Creative Alternatives to the Courtroom

Children Becoming the Parents of Their Parents

When we were young we thought our parents were indestructible. They played with us in the yard and on the floor. They climbed ladders and would clean out the gutters every fall. As we grew older, we became more indestructible and watched as our parents became more cautious and careful. Then we started having our families and children (their grandchildren), and we started realizing we were not so indestructible either.

Then the time came to have the serious talk with our siblings about our parents’ health. I remember when my brother, who is younger than me, called to say my father had a TIA (stroke). My world seemed to stop. I had to gather my thoughts and take a deep breath so I could continue on with our conversation and get all of the data. My concern was: How was he, and how was mom? After getting the data, making plans to go home, and realizing that all would be okay, I could start to relax.
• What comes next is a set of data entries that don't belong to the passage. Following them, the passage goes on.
(001)-oriented SnF4 surface, reaction Sn* + F* + HCl(g) → SnCl* + HF(g) at a top Sn atom (originally bonded to 6 F), cell area 1.65 nm² / ωB97M-V//r2SCAN+rVV10 (remark: not checked against measurements) / ligand-uptake reaction energy: -0.36 eV
isolated Mg⁰–Tl⁰ atom pair, collision: head-on, energy: CM frame, electronic state: lowest found / scalar-relativistic ωB97M-V (remark: not checked against measurements) / distance of closest approach r_0 at E = 1000 eV: 0.563 Å / distance of closest approach r_0 at E = 3000 eV: 0.3899 Å
Ru(0001) (clean surface), surface Ru atom (bonded to 9 Ru, and to Cl of the adsorbate; level with the adsorbate-free surface's top heavy atom; one of 3 alike) beside intact adsorbed SiHCl3, 0.99 nm⁻² coverage / r2SCAN+rVV10 (remark: at best metastable, as a reacted form is lower) / shortest Ru–Ru bond length: 2.58 Å / longest Ru–Ru bond: 2.75 Å / Ru–Cl bond length to the adsorbate: 2.68 Å
methylated amorphous SiO2 (a model of SiOCH), with 2.8 Si-CH3 and 1.4 OH per nm², reaction imidazole → N2C3H3* + H* (by N-H scission, opening one of the surface's Si-O bonds), 1.45 nm² cell, gas at 10 Pa / transition-state theory on rev-vdW-DF2//r2SCAN+rVV10 (remark: this method missed its lab check on sticking probabilities; a lower path may exist; one patch of a glass that a learned potential made; the product can fall back, so it assumes a further step that takes 1 s; the slab may have a lower form; with estimated vibrations) / log10 of the site-normalised net rate (s⁻¹) at 150 °C, parallel reactions not considered: -24.7 / log10 of the site-normalised net rate (s⁻¹) at 250 °C, parallel reactions not considered: -22.6 / log10 of the site-normalised net rate (s⁻¹) at 350 °C, parallel reactions not considered: -21.2 / log10 of the site-normalised net rate (s⁻¹) at 450 °C, parallel reactions not considered: -20.1
gaseous AlH2Me, name: dihydrido(methyl)aluminium / binary-encounter-Bethe (BEB) theory on Hartree-Fock orbitals with an ωB97M-V threshold (remark: not checked against measurements) / σ_ion (total, electron impact, 12 eV): 0.285 Å² / σ_ion (total, electron impact, 15 eV): 1.15 Å² / σ_ion (total, electron impact, 20 eV): 3.13 Å² / σ_ion (total, electron impact, 30 eV): 5.49 Å² / σ_ion (total, electron impact, 50 eV): 7.00 Å² / σ_ion (total, electron impact, 70 eV): 7.09 Å²
Rh (space group Fm-3m), free-standing 0.76 nm thick (100) film, 4 atomic layers, 300 K, current along [011] / r²SCAN (remark: not checked against measurements; magnetic here, unlike the bulk, perhaps spuriously; functionals differ widely on its moments) / ballistic electrical conductance per unit width with a rigid -0.2 eV shift of the Fermi level: 17.4 G₀/nm / ballistic electrical conductance per unit width with a rigid -0.1 eV shift of the Fermi level: 16.4 G₀/nm / ballistic electrical conductance per unit width with a rigid +0.1 eV shift of the Fermi level: 18.9 G₀/nm / ballistic electrical conductance per unit width with a rigid +0.2 eV shift of the Fermi level: 19.8 G₀/nm
gas-phase reaction La(OEt)3 → La(OH)(OEt)2 + C2H4 / PBE0-D3(BJ) (remark: not checked against measurements) / reaction enthalpy ΔH_r at T = 298 K: 72.9 kJ/mol / reaction entropy ΔS_r (298 K, 1 bar): 156 J/(mol K)
MoSi2 (space group #139), random distribution of silicon vacancies, c = 3.2/100 per lattice site, or 5% relative to Si sites only / GGA-PBEsol / root-mean-square displacement of atoms from their ideal lattice positions: 0.05 Å / largest principal strain against the perfect crystal at equal volume (in any cell, uncertain by up to 2 points): 1.0 %
SiO2 on Si(001) (model 2), added N atom (bonded to 2 H at 1.00 to 1.01 Å and 1 Si at 1.72 Å; 0.4 Å into the amorphous SiO2 from the interface) at a regular Si-Si bond with added H and NH2 (charge 0; 0.4 Å into the Si from the interface) in a stack / PBEsol ΔSCF on HSE06 geometries (remark: atoms' shifts narrowly missed their lab check; one small model of the interface) / N 1s BE (vs. Si VBM, calibrated to one measured peak): 398.25 eV
dissociative electron attachment to gas-phase SiCl(SH) producing SiCl⁻ and SH / B2GP-PLYP-D3(BJ)//ωB97X-D3(BJ) (remark: not checked against measurements) / thermochemical reaction threshold ΔE(0 K): 2.43 eV
gas-phase dissociative ionization e⁻ + TiCl4(NCMe) → TiCl3(NCMe) + Cl⁺ + 2 e⁻, NCMe: acetonitrile / PBE0-D3(BJ)//ωB97X-D3(BJ) (remark: not checked against measurements) / thermochemical reaction threshold ΔE(0 K): 16.05 eV
HCOO/Ir(211) / RPBE//rev-vdW-DF2 (remark: the same calculation in rev-vdW-DF2 missed its lab check) / formation energy (gas-phase references: H2O, CH4, H2): 1.18 eV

1. hafnium metal (Hf) [#194], substitutional Cd solute on the Hf site at the (0001) deformation fault (I2): PBEsol on r2SCAN geometries (remark: not checked against measurements) segregation energy (on the site nearest the fault plane, negative if bound) -0.296 eV
2. amorphous InGaZnO₄ generated with a cooling rate of 3 K/ps, O atom (bonded to 1 Ga and 2 Zn at 1.79 to 1.95 Å), defect-free quenched configuration #4: LAK on r2SCAN geometries (remark: such values missed their lab check; a learned potential made the glass) quadrupole coupling C_Q of ¹⁷O 3.26 MHz
3. Fd-3m Ge_(1−x)As_x with x = 0.463% (2.0×10²⁰ substitutional As atoms per cm³), non-SOC calculation, ordered array of neutral impurities, host at its undoped r2SCAN lattice constants, conduction band edge defined at L: r2SCAN (remark: not checked against measurements) number of free electrons per dopant 1
4. SiH3(NEt2) adsorbed on bare Si(100), with buckled dimers (p(2×2)), adsorbed as the whole molecule, 0.85 per square nanometre: r2SCAN+rVV10 (remark: at best metastable, as a reacted form is lower in r2SCAN+rVV10) net Bader charge on the adsorbate -0.16 e, vacuum level shift on adsorption -1.20 eV
5. gaseous IrBr, name: iridium monobromide: ωB97X-D3(BJ) Ir-Br distance 2.308 Å
6. Li₂AuIn [#216]: r2SCAN + Boltzmann transport with electron-phonon scattering (remark: this method missed its lab check) phonon-limited resistivity at 295 K 8.94 μΩ cm, electron mean free path at 295 K, as ρλ over the phonon-limited resistivity 11.0 nm
7. Ru₂Si [#62], stoichiometric composition: r2SCAN + transition-state theory with r2SCAN vibrations (remark: this method missed its lab check on diffusion in compounds; a lower path may exist) Arrhenius activation energy at 300 °C of the net-transport (not tracer) diffusivity of Si (along c) 3.76 eV, log10 of the net-transport (not tracer) diffusivity of Si in cm²/s at 100 °C (along c) -50.9, log10 of the net-transport (not tracer) diffusivity of Si in cm²/s at 300 °C (along c) -33.2, log10 of the net-transport (not tracer) diffusivity of Si in cm²/s at 400 °C (along c) -28.3, prefactor of the net-transport (not tracer) diffusivity of Si (along c) 0.7 cm²/s, activation volume of the net-transport (not tracer) diffusivity of Si (along c) 0.90 atomic volumes
8. *CH₂NH → *CH₂N + *H over Ni(111): rev-vdW-DF2 (remark: not checked against measurements) reaction energy (each species adsorbed separately) -0.52 eV
9. H abstraction from adsorbed cyclo[CH₂CH₂CH₂CH₂CH₂] giving adsorbed cyclo[CH₂CH₂CH₂CH₂CH] and adsorbed H on Al-terminated θ-CuAl₂(001): rev-vdW-DF2 C-H distance in the transition state (breaking bond) 1.51 Å, magnitude of the transition state's imaginary frequency (rigid slab) 1264 cm-1, net Bader charge on the adsorbate in the transition state -0.92 e, zero-point correction to the forward barrier -0.16 eV
10. aqueous cleavage of the Sn-O bond of Sn(OH)3-OIn(OH)2(H2O) (a cluster model of an oxide of In, Ga, Zn or Sn, such as IGZO or ITO) by OH⁻, extra explicit H2O: 3, etchant: 1 mol/L, reaction type: hydrolysis: ωB97M-V/C-PCM//B3LYP-D4 (remark: this method missed its lab check; the change with temperature is unreliable; the metal has fewer neighbors than in many solids, so may react far more easily than its film; the metal may hold too few waters; ωB97M-V's barriers on metals are below measured ones; forms with a further bridge, which can be much lower, were left out) log10 of the Eyring rate per bond in s⁻¹ (80 °C, 1 mol/L of etchant) 5.7
11. Al(CH₃CH(CH₂)CH₃)2(Me-amd) adsorbate on the (Al,Sc)-terminated Al₃Sc(111) slab, Me-amd: N,N'-dimethylacetamidinate: rev-vdW-DF2 (remark: this method missed its lab check) adsorption energy (negative if bound) -1.59 eV, formation energy (against Al(s), CH4(g), NH3(g) and H2(g)) 6.85 eV
12. amorphous oxide with a metal composition of In:Ga:Zn = 3:1:2, O atom (bonded to 3 In and 1 Zn at 2.04 to 2.27 Å), defect-free quenched configuration #3: r2SCAN (remark: such values missed their lab check; a learned potential made the glass) quadrupole coupling C_Q of ¹⁷O 2.24 MHz, field-gradient asymmetry η 0.77
13. vapor-phase elimination of atomic F from ReF₂ to give ReF: PBE0-D3(BJ)//ωB97X-D3(BJ) (remark: not checked against measurements; a ground state's spin is unsure) bond dissociation energy at 0 K 5.45 eV
14. wurtzite AlN [P63mc], interstitial Co, in the growth that favours it most, with chemical potentials relative to the elements of 0 eV for Co: r2SCAN with HSE06 band edges (remark: a lower state may be missing; not checked against measurements) formation energy with Fermi level at valence band top (charge +1) 2.24 eV, formation energy with Fermi level at valence band top (charge 0) 6.38 eV, formation energy with Fermi level at valence band top (charge -1) 11.01 eV, formation energy with Fermi level at valence band top (charge -2) 17.02 eV, formation energy with Fermi level in mid gap 5.04 eV
15. perovskite CaTiO₃:Sn (1 Sn_Ti per 8 f.u.), stress-free, space group P1, pseudocubic axes a ≤ b ≤ c: PBEsol on r2SCAN+rVV10 geometries (remark: not checked against measurements) mean Born effective charge of Ca along a 2.41 e, mean Born effective charge of Ca along b 2.46 e, mean Born effective charge of Ca along c 2.45 e, mean Born effective charge of Ti along a 6.72 e, mean Born effective charge of Ti along b 6.68 e, mean Born effective charge of Ti along c 6.60 e
16. YAl3N4 [Cm], Fe on Y's site, an ordered alloy: HSE06 (remark: less sure for a partly filled d or f shell; the host's gap may be too narrow; this method missed its lab check) transition level above valence band (+1/0) 0.67 eV, transition level below conduction band (+1/0) 3.07 eV, transition level above valence band (0/-1) 2.91 eV, transition level below conduction band (0/-1) 0.83 eV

DFT results

Task: estimate the PBEsol result for orthorhombic lanthanum scandate (Pnma, no. 62) (under uniaxial strain of +4.5% in the [100] direction).
Answer: lowest ω_opt(Γ) (< 0 if imaginary) 86.35 cm⁻¹

Task: estimate the PBEsol result for GeO₄Zr (P2₁/m, no. 11) (remark: doubtful).
Answer: orientationally averaged effective hole mass (harmonic average) 2.843 m_0

Q: What does PBEsol give for LuNbO₄ (lutetium niobate) (P2₁, no. 4)?
A: The calculated direct gap Eg,dir is 2.774 eV.

Q: What does PET-OMAD-S+D3(BJ) (machine-learned potential) give for Cd₄SSe₂Te (Pmm2, no. 25)?
A: The atomic volume is 28 Å3/atom.

Task: estimate the MACE-MPA-0+D3(BJ) (machine-learned potential) result for MoSSe (P-3m1, no. 164) ((0001) biaxial strain, ε = -4.5%).
Answer: atomic volume 18 Å3/atom

Task: estimate the r2SCAN+rVV10 result for half-Heusler titanium cobalt antimonide (at 6 GPa).
Answer: calculated direct gap Eg,dir 2.016 eV

Q: What does AM05 give for ClF₂NTi₂ (Pmmm, no. 47)?
A: The average DOS within approximately ±0.2 eV of the Fermi level is 0.421 states/eV per atom.

Task: estimate the r2SCAN result for CN₄Ti₄V (Immm, no. 71) (biaxially strained by -1.5% in the (001) plane, cell otherwise fixed).
Answer: average DOS within approximately ±0.2 eV of the Fermi level 0.429 states/eV per atom, energy relative to the unstrained structure 10.23 meV/atom and average in-plane stress (tensile positive) -11.75 GPa

Q: What does PBE give for AlTaO₄ (aluminum tantalate) (Cmmm, no. 65) (remark: doubtful: it includes the strain energy of another functional's geometry)?
A: The formation energy is -2.8 eV/atom.

Task: estimate the revPBE result for GeO₈Ti₃ (Cm, no. 8) (remark: doubtful).
Answer: average electron effective mass 0.87 m_0

Task: estimate the PBEsol result for a free-standing 2D crystal of CuO₂Sn (ε = +2% along the shortest lattice translation, zero transverse strain) (remark: doubtful).
Answer: average DOS within approximately ±0.2 eV of the Fermi level 0.251 states/eV per atom and uniaxial stress (tension positive) 1.402 N/m

Task: estimate the PBEsol result for a free-standing 2D crystal of SbScTe₃.
Answer: calculated energy gap 0.4 eV

Task: estimate the PBE result for Ge₃Si₇ (R3m, no. 160).
Answer: average electron effective mass 0.28 m_0

Task: estimate the r2SCAN+rVV10 result for Al₃Co₂CuW₂ (Pmmm, no. 47) ((100) biaxial strain, ε = +0.75%).
Answer: average DOS within approximately ±0.2 eV of the Fermi level 0.774 states/eV per atom

Task: estimate the PBE result for Pt₃Zn₅ (Pmm2, no. 25) (biaxially strained by +1.5% in the (001) plane, cell otherwise fixed).
Answer: average DOS within approximately ±0.2 eV of the Fermi level 0.343 states/eV per atom, energy relative to the unstrained structure 5.754 meV/atom and average in-plane stress (tensile positive) 4.242 GPa

Q: What does PBE+D3(BJ) give for MnO₂ (manganese dioxide) (Pnnm, no. 58) (remark: not the ground state)?
A: The magnetic moment per atom is 1.0 μB/atom.

Task: estimate the PBEsol result for AlAs₄Ga₃ (I-42m, no. 121) (under uniaxial strain of +3% in the [100] direction).
Answer: atomic volume 23 Å3/atom

Task: estimate the MACE-MPA-0 (machine-learned potential) result for HfN₂Zr (P4/mmm, no. 123).
Answer: VRH shear modulus G 124.4 GPa, VRH Young's modulus 322.9 GPa, elastic stiffness c11 418.9 GPa, elastic stiffness c12 224.9 GPa, elastic stiffness c13 151.0 GPa and elastic stiffness c33 507.9 GPa

Task: estimate the PBEsol result for Ta2WMoP4 (Pmm2) (+0.5% uniaxial strain along [100]).
Answer: average DOS within approximately ±0.2 eV of the Fermi level 0.431 states/eV per atom, energy relative to the unstrained structure 0.272 meV/atom and uniaxial stress (+ tensile, − compressive) 1.192 GPa

Experimentally, GeO2 (P3221) has a band gap of 6.6 eV (hexagonal, quartz type).
Q: What does SCAN give for alpha-quartz germanium dioxide?
A: The calculated energy gap is 3.8 eV.

Q: What does PBEsol give for SnTi₃ (Pm-3m, no. 221) (under uniaxial strain of +0.75% in the [001] direction)?
A: The calculated energy gap is 0.0 eV.

Q: What does PBE+D3(BJ) give for CuO₄Sn₃ (Fmm2, no. 42)?
A: The maximum atom-resolved spin moment is 0.450 μB.

Q: What does rev-vdW-DF2 give for Br₈Ge₃Sn (P-6m2, no. 187) ((0001) biaxial strain, ε = -1.5%)?
A: The atomic volume is 32 Å3/atom.

Q: What does PBE give for RuPt4 (I4/mmm) (+0.75% biaxial strain in the (001) plane)?
A: The average in-plane stress (tensile positive) is 2.479 GPa.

First-principles data

According to r2SCAN+rVV10, Fm-3m CeO2(111)/I4/mcm CsN3(100) has a work of separation of 0.41 J/m², a shortest distance across of 2.73 Å and an interface dipole of 0.90 eV.
At the HSE06 level, I-42d AgGaSe2(110) grown on I-42d MgGeP2(110) (remark: not checked against measurements) shows a valence offset (film less substrate) of 0.06 eV and a conduction offset (film less substrate) of -0.62 eV.
According to r2SCAN, the TiAl2/InAs(001) metal-semiconductor junction has an interface energy of 0.85 J/m².
At the r2SCAN with hybrid band edges level, Si covered by Sr0.6Ta0.4O1.6 (remark: a learned potential made the glass; this method failed its lab check) shows an electron barrier of 1.195 eV and a hole barrier of 3.852 eV.
According to r2SCAN+rVV10, P63/mmc Hf(0001)/F-43m GaN(111)A has a shortest distance across of 2.03 Å and an interface dipole of -1.07 eV.
According to r2SCAN+rVV10, Fm-3m ThSe(100) on Pm-3m Na3OCl(100) (remark: this method failed a lab check: work of separation) has a work of separation of 1.40 J/m².
At the dielectric-dependent PBE0 level, GaN covered by Ti0.7Sc0.3O1.13N0.48 (remark: a learned potential made the glass) shows a theoretical insulator gap of 3.315 eV.
According to r2SCAN with HSE06 band edges, the YSe/SiGe(001) metal-semiconductor junction (remark: this method failed its lab check) has an electron barrier of 0.58 eV and a hole barrier of 0.45 eV.
According to r2SCAN, the Na/CdZnTe2(001) metal-semiconductor junction has an interface energy of -2.61 J/m².
According to r2SCAN+rVV10 with HSE06 band edges, ZrS3 on InSe has an electron barrier from the lower sheet into the upper of -0.508 eV.
At the r2SCAN with HSE06 band edges level, the Hf2Pd/InAlAs2(001) metal-semiconductor junction (remark: this method failed its lab check) shows an electron barrier of 0.51 eV and a hole barrier of 0.85 eV.
At the r2SCAN+rVV10 level, Fm-3m NdTe(100)/Pm-3m TmMg(111) shows a work of separation of 1.35 J/m², a shortest distance across of 2.94 Å and a contact potential of 0.17 eV.
According to r2SCAN with hybrid band edges, amorphous Hf0.7Be0.3O1.7 on 4H-SiC (remark: a learned potential made the glass; this method failed a lab check: barrier for electrons) has an electron barrier of 1.211 eV.
According to r2SCAN+rVV10, F-43m CuBr(110)/I-42d CdSiAs2(110) has a work of separation of 0.81 J/m², a shortest distance across of 2.28 Å and an interface dipole of -0.04 eV.
According to r2SCAN, the Mg3La/AlN(10-10) metal-semiconductor junction has an interface energy of 1.41 J/m².
According to r2SCAN+rVV10 with HSE06 band edges, Fm-3m CeO2(110) grown on Pnma CaSnO3(100) has a valence offset (film less substrate) of 1.07 eV and a conduction offset (film less substrate) of 0.34 eV.
According to r2SCAN+rVV10, the IrTe2/1L-MoTe2 contact has a spacing of 3.497 Å, a work function of the contact of 5.130 eV and a change of vacuum level on adding the sheet of -0.530 eV.
According to r2SCAN+rVV10 with HSE06 band edges, Fm-3m MgSe(100) grown on Pnma AlO2H(100) has a valence offset (film less substrate) of 2.70 eV and a conduction offset (film less substrate) of -2.61 eV.
According to r2SCAN with HSE06 band edges, Hf on diamond(001) (remark: this method failed its lab check) has an electron barrier of 3.55 eV and a hole barrier of 1.74 eV.
At the r2SCAN level, the Er3Si5/Si(110) metal-semiconductor junction, with Ge segregation shows an interface energy of 0.54 J/m².
According to r2SCAN+rVV10, P63/mcm Zr5Si3(10-10)/P-4m2 InGaP2(112) [zincblende (110)] (remark: this method failed a lab check: work of separation) has a work of separation of 2.69 J/m².
According to r2SCAN, the PtBi/ZnO(000-1) metal-semiconductor junction has an interface energy of 1.17 J/m².
At the r2SCAN with HSE06 band edges level, the TaRh3/InAlP2(001) metal-semiconductor junction (remark: this method failed its lab check) shows an electron barrier of 0.86 eV and a hole barrier of 1.37 eV.
At the r2SCAN+rVV10 with dielectric-dependent hybrid r2SCAN band edges level, I-42d CdSnAs2(110) on F-43m GaSb(110) (remark: not checked against measurements) shows a valence offset (film less substrate) of -0.50 eV and a conduction offset (film less substrate) of -0.88 eV.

Of course, when I got home and saw and spoke to my dad, I felt much better. There was no major damage, and he would be home in a few days, back running his company in a limited capacity in no time. Then I got the news that my mother was in the early stages of Alzheimer’s. As time went along I started to realize that I was going to become a caregiver to both of my parents. I was going to move them from their home in Virginia to where I lived in Georgia.

What did I learn from this as I went along? I learned that having a conversation with my parents and siblings about what they wanted and what made sense was the best thing to happen. We put a plan together regarding financial issues, personal items, and their wishes.

Have you found out your parents’ wishes?